It appeared that the entire show was going to become a Netflix Knocked Up, but the second episode shifts gears entirely. With the second episode, “Parents,” Dev and his friends realize that they have never appreciated their parents and the sacrifices they made when they came to America. Dev seems disturbed by his lack of participation in his father’s life, and he and his friend, Kevin, try to thank them—or at least make time in their busy schedules for them.
All of the episodes are more like mini movies with a common thread throughout with the same characters. They don’t feel strung along like a “traditional” sitcom, but they all inhabit the same space and people. Some episodes are a lot lighter (“Hot Ticket” is looser and features Dev trying to secure a date for a concert), but “Indians on TV” might be one of the better written pieces. After Dev refuses to use an Indian accent in an audition, he’s accidentally included on a network executive’s private emails that make some racist comments about him and another Indian actor up for the same part. The executive is overly apologetic and tries to make it up to him, but the topic of casual racism is handled well and with some very funny commentary. It manages to be one of the very few shows that meets the topic of racism in the entertainment industry head on.

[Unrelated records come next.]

According to DFT-PBEsol, tungsten molybdenum oxide (WMoO6) in #99 (remark: without LO-TO splitting) has a highest phonon wavenumber at q = 0 (without LO–TO splitting) of 1009 cm-1.
At the DFT-PBEsol level, Ge2HfTiO6 in #107 (remark: without LO-TO splitting) shows a highest phonon wavenumber at q = 0 (without LO–TO splitting) of 846 cm-1.
According to DFT-r2SCAN, palmierite-type Sr3V2O8 (remark: without LO-TO splitting) has a highest phonon wavenumber at q = 0 (without LO–TO splitting) of 900 cm-1.
According to DFT-PBEsol, indium gallium aluminum antimonide (In2GaAlSb4) in #156 (+2.4% biaxial strain parallel to (0001), zero out-of-plane strain) (remark: without LO-TO splitting) has a highest phonon wavenumber at q = 0 (without LO–TO splitting) of 293 cm-1.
Simulation summary

Within r2SCAN+rVV10, Ni3P (100) (I-4) deposited on CsH (100) (Fm-3m), coincidence cell 2 (remark: this method failed a lab check: work of separation) is found to have a separation work of 1.35 J/m^2.
Within r2SCAN+rVV10, Pm-3m MgPd(100) on Im-3m W(100), fit 4 is found to have a separation work of 5.00 J/m^2, a minimum interfacial distance of 2.78 Å and a ΔΦ (MgPd relative to W) of 0.344 eV.
BaMg2Bi2 (0001) (P-3m1) deposited on Ge2As2Te5 (0001) (P-3m1) was studied in r2SCAN+rVV10, where its separation work equals 0.516 J/m^2, its minimum interfacial distance equals 2.94 Å and its interfacial dipole energy equals -0.481 eV.
Within r2SCAN+rVV10, Fd-3m LuIr2(110) on Fd-3m La2Zr2O7(110) (remark: this method failed a lab check: work of separation) is found to have a separation work of 1.42 J/m^2.
NbTe4 (110) (P4/mcc) deposited on YOF (0001) (R-3m) was studied in r2SCAN+rVV10 (remark: this method failed a lab check: work of separation), where its separation work equals 0.202 J/m^2.
Within r2SCAN+rVV10, BaZrO3 (110) (Pm-3m) deposited on GaAs (110) (F-43m) is found to have a separation work of 1.23 J/m^2, a minimum interfacial distance of 1.91 Å and an interfacial dipole energy of -0.966 eV.
Within r2SCAN+rVV10, AgInTe2 (001) (I-42d) deposited on ZrO2 (11-1) (P2_1/c) is found to have a separation work of 0.479 J/m^2, a minimum interfacial distance of 2.07 Å and an interfacial dipole energy of 0.678 eV.
CuAlO2 (01-12) (R-3m) deposited on BAs (110) (F-43m) was studied in r2SCAN+rVV10, where its separation work equals 0.464 J/m^2, its minimum interfacial distance equals 1.48 Å and its interfacial dipole energy equals -0.690 eV.
P63/mmc Zn(0001) on Fm-3m Na2Se(111), fit 2 was studied in r2SCAN+rVV10 (remark: this method failed a lab check: work of separation), where its separation work equals 0.414 J/m^2.
Within r2SCAN+rVV10, P-6m2 GaSe(0001) on P4/nmm BiOF(001) is found to have a separation work of 0.291 J/m^2, a minimum interfacial distance of 3.00 Å and an interfacial dipole energy of -0.0993 eV.
BeO (11-20) (P6_3mc) deposited on GeO2 (100) (P4_2/mnm), coincidence cell 2 was studied in r2SCAN+rVV10, where its separation work equals 0.245 J/m^2, its minimum interfacial distance equals 2.71 Å and its interfacial dipole energy equals 0.0628 eV.
Within r2SCAN+rVV10, Na (100) (Im-3m) deposited on KNdTe2 (10-14) (R-3m) (remark: this method failed a lab check: work of separation) is found to have a separation work of 0.340 J/m^2.
β-YF3-type YF3 (010) with a V (110) overlayer was studied in r2SCAN+rVV10 (remark: this method failed a lab check: a work of adhesion's change between two substrates), where its ideal work of separation (W_sep) equals 0.700 J/m^2, its interfacial work of adhesion (bounded above by 2γ of the metal) equals 0.698 J/m^2 and its contact angle equals 140 degrees.
Within r2SCAN+rVV10, LiZnN (110) (F-43m) deposited on ZrO2 (110) (Fm-3m) is found to have a separation work of 2.93 J/m^2, a minimum interfacial distance of 1.84 Å and an interfacial dipole energy of 0.0967 eV.
HfRu (110) (Pm-3m) deposited on ZrRu (110) (Pm-3m) was studied in r2SCAN+rVV10, where its separation work equals 5.46 J/m^2, its minimum interfacial distance equals 2.78 Å and its ΔΦ (HfRu relative to ZrRu) equals 0.145 eV.
Within r2SCAN+rVV10, Au (111) (Fm-3m) deposited on Ca4Bi2O (001) (I4/mmm), coincidence cell 2 (remark: this method failed a lab check: work of separation) is found to have a separation work of 1.32 J/m^2.
TiN (100) (Fm-3m) deposited on BaTe3 (001) (P-42_1m), coincidence cell 2 was studied in r2SCAN+rVV10 (remark: this method failed a lab check: work of separation), where its separation work equals 0.739 J/m^2.
rhombohedral perovskite-type LaAlO3 (10−14) with an Ag (111) overlayer was studied in r2SCAN+rVV10 (remark: this method failed a lab check: a work of adhesion's change between two substrates), where its ideal work of separation (W_sep) equals 0.770 J/m^2, its interfacial work of adhesion (bounded above by 2γ of the metal) equals 0.768 J/m^2 and its contact angle equals 112 degrees.
F-43m AlAs(110) on P63/mmc K3Bi(10-10) was studied in r2SCAN+rVV10, where its separation work equals 0.624 J/m^2, its minimum interfacial distance equals 2.81 Å and its interfacial dipole energy equals 1.98 eV.
R-3 ZnGeO3(0001) on Pnma TlAgTe(001) was studied in r2SCAN+rVV10, where its separation work equals 0.751 J/m^2, its minimum interfacial distance equals 2.58 Å and its interfacial dipole energy equals 0.469 eV.
I4/mmm Ca4P2O(001) on C2/c GdNbO4(110) was studied in r2SCAN+rVV10, where its separation work equals 1.27 J/m^2, its minimum interfacial distance equals 2.25 Å and its interfacial dipole energy equals 2.21 eV.
Si3Ge (112) (P-4m2) [diamond structure (110)] deposited on LaRhO3 (100) (Pnma) was studied in r2SCAN+rVV10, where its separation work equals 3.11 J/m^2, its minimum interfacial distance equals 1.68 Å and its interfacial dipole energy equals 0.922 eV.
Zn2PN3 (100) (Cmc2_1) deposited on Mg2PN3 (100) (Cmc2_1) was studied in r2SCAN+rVV10, where its separation work equals 3.29 J/m^2, its minimum interfacial distance equals 2.02 Å and its interfacial dipole energy equals 1.91 eV.
Pm-3m ScPd3(111) on P-3m1 SrMg2As2(0001), fit 2 was studied in r2SCAN+rVV10 (remark: this method failed a lab check: work of separation), where its separation work equals 1.70 J/m^2.
Li (100) (Im-3m) deposited on ZrTe2 (0001) (P-3m1) was studied in r2SCAN+rVV10, where its separation work equals 1.28 J/m^2, its minimum interfacial distance equals 2.57 Å and its ΔΦ (Li relative to ZrTe2) equals -1.96 eV.
NaF (100) (Fm-3m) deposited on CdSe (11-20) (P6_3mc) was studied in r2SCAN+rVV10, where its separation work equals 0.231 J/m^2, its minimum interfacial distance equals 2.38 Å and its interfacial dipole energy equals -1.06 eV.
Within r2SCAN+rVV10, Cmcm SnSe(010) on Fm-3m Na2Te(110), fit 3 is found to have a separation work of 0.353 J/m^2, a minimum interfacial distance of 3.16 Å and an interfacial dipole energy of 0.413 eV.
R-3m SrSn2As2(0001) on R-3m PtCoO2(0001) was studied in r2SCAN+rVV10, where its separation work equals 3.09 J/m^2, its minimum interfacial distance equals 2.51 Å and its ΔΦ (SrSn2As2 relative to PtCoO2) equals -1.56 eV.
CdS (10-10) (P6_3mc) deposited on KN3 (100) (I4/mcm) was studied in r2SCAN+rVV10, where its separation work equals 0.337 J/m^2, its minimum interfacial distance equals 2.40 Å and its interfacial dipole energy equals 1.21 eV.
Ni2Si (001) (Pnma) deposited on K2S3 (010) (Cmc2_1), coincidence cell 3 was studied in r2SCAN+rVV10 (remark: this method failed a lab check: work of separation), where its separation work equals 1.73 J/m^2.
Within r2SCAN+rVV10, Au (100) (Fm-3m) deposited on SiSe2 (110) (Ibam) (remark: this method failed a lab check: work of separation) is found to have a separation work of 0.414 J/m^2.
Pt2Te3 (0001) (R-3m) deposited on CuAu3 (100) (Pm-3m) was studied in r2SCAN+rVV10, where its separation work equals 1.23 J/m^2, its minimum interfacial distance equals 2.58 Å and its ΔΦ (Pt2Te3 relative to CuAu3) equals -0.355 eV.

DFT results

We ran SevenNet-l3i5 (machine-learned potential) on MoSi2Ti (#31) and found that its Hill-averaged shear modulus GH is 62.91 GPa, its Hill-averaged Young's modulus is 168.0 GPa, its Poisson's ratio νH in the Hill approximation is 0.335, its vL (polycrystal) is 6.669 km/s, its aggregate shear-wave velocity VS is 3.321 km/s and its Debye temperature derived from elastic moduli is 454.4 K.
We ran PET-MAD-S 1.6 (machine-learned potential) on AlInN8Sc6 (#8) and found that its Hill-averaged shear modulus GH is 151.7 GPa, its Hill-averaged Young's modulus is 363.7 GPa, its max. Γ phonon freq. (computed cell) is 694.7 cm^-1, its energy relative to the composition-weighted average of Sc3InN4 and Sc3AlN4 in their C2/m forms is -0.584 meV atom⁻¹, its Poisson's ratio νH in the Hill approximation is 0.199 and its vL (polycrystal) is 9.073 km/s.
When Ag3LiO2 (#166) is calculated with r2SCAN, the Hill-averaged shear modulus GH is 5.05 GPa, the Hill-averaged Young's modulus is 14.81 GPa, the stiffness matrix element C11 is 78.74 GPa, the stiffness matrix element C12 is 70.45 GPa, the stiffness matrix element C13 is 70.72 GPa and the stiffness matrix element C33 is 95.31 GPa.
When As2CaH2Sr3 (#69) is calculated with MACE-MPA-0 (machine-learned potential), the Hill-averaged shear modulus GH is 24.94 GPa, the Hill-averaged Young's modulus is 61.62 GPa, the max. Γ phonon freq. (computed cell) is 985.9 cm^-1 and the energy relative to the composition-weighted average of Sr2AsH and Ca2AsH in their P4/mmm forms is 16.65 meV atom⁻¹.
When Al6As2P3Sb (#5) is calculated with SevenNet-0 (machine-learned potential), the Hill-averaged shear modulus GH is 33.79 GPa, the Hill-averaged Young's modulus is 88.68 GPa, the Poisson's ratio νH in the Hill approximation is 0.312, the empirical Vickers hardness estimate is 5.103 GPa, the vL (polycrystal) is 6.230 km/s and the aggregate shear-wave velocity VS is 3.256 km/s.
We ran PET-MAD-S 1.6 (machine-learned potential) on La4MgZn3 (Im-3m) and found that its Hill-averaged shear modulus GH is 14.17 GPa, its Hill-averaged Young's modulus is 37.92 GPa, its max. Γ phonon freq. (computed cell) is 217.7 cm^-1, its energy relative to the composition-weighted average of LaZn and LaMg in their Pm-3m forms is 31.21 meV atom⁻¹, its Poisson's ratio νH in the Hill approximation is 0.338 and its vL (polycrystal) is 3.143 km/s.
When CN2NbTi2 (#44) is calculated with MACE-MPA-0 (machine-learned potential), the Hill-averaged shear modulus GH is 166.2 GPa, the Hill-averaged Young's modulus is 414.8 GPa, the Poisson's ratio νH in the Hill approximation is 0.248, the vL (polycrystal) is 8.883 km/s, the aggregate shear-wave velocity VS is 5.141 km/s and the Debye temperature derived from elastic moduli is 786.8 K.
When KO3Sn (#99) is calculated with SevenNet-l3i5 (machine-learned potential), the Hill-averaged shear modulus GH is 12.70 GPa, the Hill-averaged Young's modulus is 35.11 GPa, the stiffness matrix element C11 is 97.93 GPa, the stiffness matrix element C12 is 58.69 GPa, the stiffness matrix element C13 is 29.97 GPa and the stiffness matrix element C33 is 53.46 GPa.
When SeTe3Zn4 (#215) is calculated with PET-MAD-S 1.6 (machine-learned potential), the Hill-averaged shear modulus GH is 24.66 GPa, the Hill-averaged Young's modulus is 63.44 GPa, the max. Γ phonon freq. (computed cell) is 189.1 cm^-1 and the energy relative to the composition-weighted average of ZnTe and ZnSe in their F-43m forms is 15.28 meV atom⁻¹.
We ran MACE-MPA-0 (machine-learned potential) on AsGa5N2Sb2 (#5) and found that its Hill-averaged shear modulus GH is 25.15 GPa, its Hill-averaged Young's modulus is 65.95 GPa, its max. Γ phonon freq. (computed cell) is 384.0 cm^-1, its energy relative to the composition-weighted average of Ga5N2As3 and Ga5N2Sb3 in their C2 forms is 9.533 meV atom⁻¹, its Poisson's ratio νH in the Hill approximation is 0.311 and its vL (polycrystal) is 3.991 km/s.
We ran PET-OMat-S (machine-learned potential) on CGeSi2 (#115) and found that its Hill-averaged shear modulus GH is 51.93 GPa, its Hill-averaged Young's modulus is 135.2 GPa, its Poisson's ratio νH in the Hill approximation is 0.302, its vL (polycrystal) is 6.931 km/s, its aggregate shear-wave velocity VS is 3.692 km/s and its Debye temperature derived from elastic moduli is 494.2 K.
We ran LDA on zinc-blende GeSi (#216) and found that its Hill-averaged shear modulus GH is 62.56 GPa, its Hill-averaged Young's modulus is 151.0 GPa, its stiffness matrix element C11 is 148.9 GPa, its stiffness matrix element C12 is 54.28 GPa and its stiffness matrix element C44 is 75.43 GPa.
When Ga3InP3Sb (#160) is calculated with PBE, the Hill-averaged shear modulus GH is 36.92 GPa, the Hill-averaged Young's modulus is 92.15 GPa, the max. Γ phonon freq. (computed cell) is 317.5 cm^-1, the energy relative to the composition-weighted average of In4SbP3 and Ga4SbP3 in their P-43m forms is 17.94 meV atom⁻¹, the Poisson's ratio νH in the Hill approximation is 0.248 and the empirical Vickers hardness estimate is 5.575 GPa.
When Bi3Lu2O9Y (#157) is calculated with SevenNet-0 (machine-learned potential), the Hill-averaged shear modulus GH is 19.89 GPa, the Hill-averaged Young's modulus is 56.77 GPa, the max. Γ phonon freq. (computed cell) is 504.6 cm^-1, the Poisson's ratio νH in the Hill approximation is 0.427, the vL (polycrystal) is 4.099 km/s and the aggregate shear-wave velocity VS is 1.464 km/s.
We ran SevenNet-0 (machine-learned potential) on Al3PAs2 (I-4m2) and found that its Hill-averaged shear modulus GH is 35.36 GPa, its Hill-averaged Young's modulus is 91.95 GPa, its stiffness matrix element C11 is 130.0 GPa, its stiffness matrix element C12 is 40.40 GPa, its stiffness matrix element C13 is 60.10 GPa and its stiffness matrix element C33 is 109.3 GPa.
We ran PBEsol on AlAsGa3P2Sb (#25) and found that its Hill-averaged shear modulus GH is 42.32 GPa, its Hill-averaged Young's modulus is 106.0 GPa, its max. Γ phonon freq. (computed cell) is 397.8 cm^-1 and its energy relative to the composition-weighted average of Ga3AlAs3Sb and Ga3AlP3Sb in their Pmm2 forms is 10.42 meV atom⁻¹.
When Ir2NiRuSi8 (#65) is calculated with PET-OMat-S (machine-learned potential), the Hill-averaged shear modulus GH is 43.93 GPa, the Hill-averaged Young's modulus is 121.0 GPa, the max. Γ phonon freq. (computed cell) is 380.8 cm^-1, the Poisson's ratio νH in the Hill approximation is 0.378, the vL (polycrystal) is 5.617 km/s and the aggregate shear-wave velocity VS is 2.489 km/s.
We ran PET-OMat-S (machine-learned potential) on RuCoAl (Cmcm) and found that its Hill-averaged shear modulus GH is 60.38 GPa and its Hill-averaged Young's modulus is 163.1 GPa.
We ran PET-OMat-S (machine-learned potential) on AuCuSn8 (C222) and found that its Hill-averaged shear modulus GH is 10.60 GPa and its Hill-averaged Young's modulus is 29.59 GPa.
When As2Ga2InSb (#156) is calculated with PET-MAD-S 1.6+D3(BJ) (machine-learned potential), the Hill-averaged shear modulus GH is 29.63 GPa, the Hill-averaged Young's modulus is 75.44 GPa, the stiffness matrix element C11 is 93.51 GPa, the stiffness matrix element C12 is 32.81 GPa, the stiffness matrix element C13 is 32.07 GPa and the stiffness matrix element C33 is 120.2 GPa.
When Si2TiZr (#31) is calculated with PET-MAD-S 1.6 (machine-learned potential), the Hill-averaged shear modulus GH is 91.04 GPa, the Hill-averaged Young's modulus is 222.1 GPa, the Poisson's ratio νH in the Hill approximation is 0.220, the vL (polycrystal) is 7.133 km/s, the aggregate shear-wave velocity VS is 4.274 km/s and the Debye temperature derived from elastic moduli is 555.7 K.
When CdZn3O4 (Cm) is calculated with SevenNet-0 (machine-learned potential), the Hill-averaged shear modulus GH is 31.93 GPa, the Hill-averaged Young's modulus is 88.08 GPa, the Poisson's ratio νH in the Hill approximation is 0.379, the vL (polycrystal) is 5.349 km/s, the aggregate shear-wave velocity VS is 2.359 km/s and the Debye temperature derived from elastic moduli is 333.1 K.
We ran PBEsol on Pd3PtS4 (#69) and found that its Hill-averaged shear modulus GH is 23.18 GPa, its Hill-averaged Young's modulus is 65.41 GPa, its max. Γ phonon freq. (computed cell) is 431.6 cm^-1, its energy relative to the composition-weighted average of PtS and PdS in their P42/mmc forms is -0.825 meV atom⁻¹, its Poisson's ratio νH in the Hill approximation is 0.411 and its vL (polycrystal) is 4.593 km/s.
When TiAl2GaO6 (R3) is calculated with SevenNet-l3i5 (machine-learned potential), the Hill-averaged shear modulus GH is 91.29 GPa, the Hill-averaged Young's modulus is 240.3 GPa, the stiffness matrix element C11 is 369.6 GPa, the stiffness matrix element C12 is 180.0 GPa, the stiffness matrix element C13 is 133.7 GPa and the stiffness matrix element C33 is 337.2 GPa.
Calculations on interstitial H near the interface of SiO2 on Si(110) (5.2 Å into the amorphous SiO2 from interface 2, bonded to 1 O at charge +1, bonded to 1 Si at charge -1) with TASK (remark: one site in one model; a metastable level in HSE06; a lower state of another sort isn't counted; its depth differs with its charge; the same calculation in HSE06 missed its lab check) yield a transition level above valence band of Si (0/-1) of 0.35 eV.
With r2SCAN + one-dimensional multiphonon theory with HSE06 coupling, we obtain for substitutional nickel on the aluminum site (NiAl) in AlN (net spin 2 μB at charge -1 and 1 μB at charge -2) (remark: from an extrapolated curve; other routes probably dominate; such values missed their lab check badly, and real capture can be far faster) a direct multiphonon capture cross-section at 300 K (electron capture at charge -1) of 5.1e-19 cm².
With r2SCAN ΔSCF, we obtain for an O atom (neighbours Zn at 1.97 Å (which has 4 O), In at 2.10 Å (5 O), In at 2.15 Å (5 O), In at 2.55 Å (6 O); 3.25 Å from the defect) at interstitial H (charge -1; as H on metal; nearest metals Ga at 1.6 Å, In at 2.7 Å, Zn at 2.8 Å, In at 3.1 Å and Ga at 3.5 Å) in amorphous InGaZnO_x (In/Ga/Zn molar ratio 2/2/1) (remark: not checked against measurements; a learned potential made the glass; usually not the lowest form at this charge; includes a lasting rearrangement of the glass; without the cell's charged background, about 0.2 eV higher per unit of positive charge) a core-level O 1s binding-energy shift (relative to its element's mean in the defect-free film) of 0.58 eV.
With r2SCAN, we obtain for C on P's site in zinc-blende InP (space group F-43m) (charge -1) a Bader charge of In (mean over 4 atoms 2.2 Å from the defect's centre) of 0.89 e and a Bader charge of P (mean over 12 atoms 4.1 Å from the defect's centre) of -0.84 e.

Ansari is an easy draw for a series like this. Dev is easygoing and fun, and even though it doesn’t seem that he has any real struggles (he seems financially secure and happy with his family), he embodies the ever-relatable quality in all of us where we want everything to be perfect in our personal lives. He has an charming chemistry with Wells, and his circle of friends (played by Lena Waithe, Kelvin Yu, and Eric Wareheim) aren’t flashy, although they could be a bit more present and fleshed out. Claire Danes even shows up as a woman trapped in an unhappy marriage who goes aggressively after Dev. Tony-winning actress Nina Arianda should be considered for a Guest Actress Emmy as a crazy date for Ansari.
Master of None continues the winning streak for Netflix. It’s an easily watchable series that kind of turns the concept of the romantic comedy around by having a mess up of a man in the lead. It doesn’t go out of its way to be edgy or overly comedic, but it manages to make you laugh at the same.